Today, September 25th is a day that should have no special import but from now on may be a day for mourning, or not. On waking, the first thought, the first need was to hear this poem. The accompanying memory was of a soft slow issuance of breath, an afterthought it seemed. That breath came after a long pause and seemed to linger as it floated outward and upward and returned on the gossamer wings of a butterfly to settle with a soft caress. My Bert smiled. It was the final, soundless aspiration that filled the room.

But today is a day to put aside maudling sentimentality and contemplate present reality. Today marks the first year of living a strange unfamiliar singleness.

It was a poignant year not of mourning but of doing. Too busy advocating, informing, educating, sharing, caring, remembering, living. There were a few tears outweighed by a plethora of remembered joys. Tears wiped away within the ever surrounding arms of family and friends.

Today I meander through our song, gaze at albums, twinned biographies, and I laugh at our shared moments of joy or sigh at our shared moments of grief and wonder at the miraculous journey of two lives entwined.

And today I share our love poem with friends, families, all who love and mourn and remember their loved ones who are gone but have not left.

The Meander:  Love endures. There is an everlasting delicacy in loving someone after they are gone.  There is blessing in memory.

The Novelty of Widowhood

It is a New Year and there is so much that’s new. I have a new schedule. I have a new life of living without another, the one who had been partly absent, but only partly.

Most bewildering is the new ID.  I am signing documents that ask for my marital status. I hover over Married then move to Single and then uncomfortably to Widow.  I place a tick as the status is officially correct, officially.

I have no problem with the word widow.  The hesitancy comes from the fact that for such a long time I was a widow in waiting or in training but now that it is a fact the training turns out to have been woefully inadequate. How do you own a state of ever mutating feeling?

It has nothing to do with living alone. I passed that test long ago. Yet somehow it was incomplete because he was still here. He was less present than before but much more than total absence.

I am beginning to think that I have major fault lines that need mending. Family and friends remind me that the ‘Firsts” are stressful, demanding and catalysts for deep mourning that may resemble depression. I am told to mourn, to grieve and take time to BE. I understand, yet somehow this widow identity has so far been the worst issue in the process for me. How trite!

The first Christmas has come and gone.
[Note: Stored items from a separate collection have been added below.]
Relaxed structures: In4SbTe3

In In4SbTe3, a fraction x of the In atoms was replaced by Al. Every composition used one cell of 8 atoms with 4 of these sites, and the atoms and the lattice relaxed.

In4SbTe3 (I4/mmm), relaxed in r2SCAN (VASP):
{"group": "I4/mmm", "cell": {"a": 6.201, "c": 12.325}, "sites": [["In", "4c", 0, 0.5, 0], ["In", "4e", 0, 0, 0.2452], ["Sb", "2a", 0, 0, 0], ["Te", "2b", 0, 0, 0.5], ["Te", "4d", 0, 0.5, 0.25]]}

In4SbTe3 (I4/mmm), relaxed in PBEsol (VASP):
{"group": "I4/mmm", "cell": {"a": 6.131, "c": 12.207}, "sites": [["In", "4c", 0, 0.5, 0], ["In", "4e", 0, 0, 0.2461], ["Sb", "2a", 0, 0, 0], ["Te", "2b", 0, 0, 0.5], ["Te", "4d", 0, 0.5, 0.25]]}

AlIn3SbTe3 (Immm), unstable to distortion according to a learned potential, relaxed in PBEsol (VASP):
{"group": "Immm", "cell": {"a": 6.029, "b": 6.084, "c": 12.03}, "sites": [["Al", "2d", 0, 0.5, 0], ["In", "2b", 0, 0.5, 0.5], ["In", "4i", 0, 0, 0.2464], ["Sb", "2a", 0, 0, 0], ["Te", "2c", 0, 0, 0.5], ["Te", "4j", 0, 0.5, 0.2371]]}

Al3InSbTe3 (Immm), relaxed in PBEsol (VASP):
{"group": "Immm", "cell": {"a": 5.842, "b": 5.891, "c": 11.698}, "sites": [["Al", "2d", 0, 0.5, 0], ["Al", "4i", 0, 0, 0.2458], ["In", "2b", 0, 0.5, 0.5], ["Sb", "2a", 0, 0, 0], ["Te", "2c", 0, 0, 0.5], ["Te", "4j", 0, 0.5, 0.2398]]}

Al4SbTe3 (I4/mmm), relaxed in PBEsol (VASP):
{"group": "I4/mmm", "cell": {"a": 5.762, "c": 11.52}, "sites": [["Al", "4c", 0, 0.5, 0], ["Al", "4e", 0, 0, 0.2458], ["Sb", "2a", 0, 0, 0], ["Te", "2b", 0, 0, 0.5], ["Te", "4d", 0, 0.5, 0.25]]}

Relaxed structures: Sr2CaF6

One point defect at a time was put into Sr2CaF6: Sr-on-Ca antisite; H interstitial; Cu interstitial. The perfect cell has 36 atoms. Its lattice was held, and the atoms relaxed.

A neutral Sr-on-Ca antisite in Sr2CaF6 (P-3m1), 36-atom cell, relaxed in LDA (Quantum ESPRESSO):
{"group": "P-3m1", "cell": {"a": 7.866, "c": 9.601}, "sites": [["Ca", "3e", 0, 0.5, 0], ["F", "2c", 0, 0, 0.2483], ["F", "2d", "1/3", "2/3", 0.0745], ["F", "2d", "1/3", "2/3", 0.583], ["F", "6i", 0.0003, 0.5001, 0.2382], ["F", "6i", 0.1673, 0.3346, 0.4156], ["F", "6i", 0.1715, 0.343, 0.9251], ["Sr", "1a", 0, 0, 0], ["Sr", "2d", "1/3", "2/3", 0.326], ["Sr", "6i", 0.1676, 0.3352, 0.6709]]}

A neutral H interstitial in Sr2CaF6 (P-3m1), 36-atom cell, spin-polarized, relaxed in LDA (Quantum ESPRESSO):
{"group": "P-3m1", "cell": {"a": 7.866, "c": 9.601}, "sites": [["Ca", "1a", 0, 0, 0], ["Ca", "3e", 0, 0.5, 0], ["F", "2c", 0, 0, 0.236], ["F", "2d", "1/3", "2/3", 0.0719], ["F", "2d", "1/3", "2/3", 0.5846], ["F", "6i", 0.0004, 0.5002, 0.763], ["F", "6i", 0.1667, 0.3334, 0.9278], ["F", "6i", 0.1679, 0.3359, 0.4149], ["H", "1b", 0, 0, 0.5], ["Sr", "2d", "1/3", "2/3", 0.3257], ["Sr", "6i", 0.1667, 0.3335, 0.6735]]}

A neutral Cu interstitial in Sr2CaF6 (P-3m1), 36-atom cell, spin-polarized, relaxed in LDA (Quantum ESPRESSO):
{"group": "P-3m1", "cell": {"a": 7.866, "c": 9.601}, "sites": [["Ca", "1a", 0, 0, 0], ["Ca", "3e", 0, 0.5, 0], ["Cu", "1b", 0, 0, 0.5], ["F", "2c", 0, 0, 0.2313], ["F", "2d", "1/3", "2/3", 0.0712], ["F", "2d", "1/3", "2/3", 0.5856], ["F", "6i", 0.0008, 0.5004, 0.7648], ["F", "6i", 0.1672, 0.3344, 0.9294], ["F", "6i", 0.1711, 0.3421, 0.4129], ["Sr", "2d", "1/3", "2/3", 0.3236], ["Sr", "6i", 0.1689, 0.3378, 0.6771]]}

Children and friends made it beautiful if poignant.

The first New Year’s Eve has flown on the wings of memories that are full of laughter and quiet aloneness but with comfort and feeling of still here. He remains a gift that keeps on giving despite the absence.

Anniversary number 54 was spent enjoying dinner and a theatre performance in the company of friends who are another type of family. The two ‘widows’ knew the muddle that resulted in the tickets for the performance and the anniversary date being the same was no mistake. In our hearts we knew the two friends who are no longer here made that choice for us. They decided this first, this gathering would be to celebrate, not mourn.

There are many more ‘firsts’ to come. Somehow I am able to think that those firsts will only become days to remember on the personal calendar. That personal calendar has many firsts from other losses and triumphs. I am so grateful that there are many more dates to celebrate than to mourn.

When we meet, let’s talk about the happy memories, the firsts which can be met with equanimity and remember that sometimes death can be a gift of love.

The Meander: Let’s greet each other with love and cheerfulness and for heaven’s sake don’t call me the widow Paula!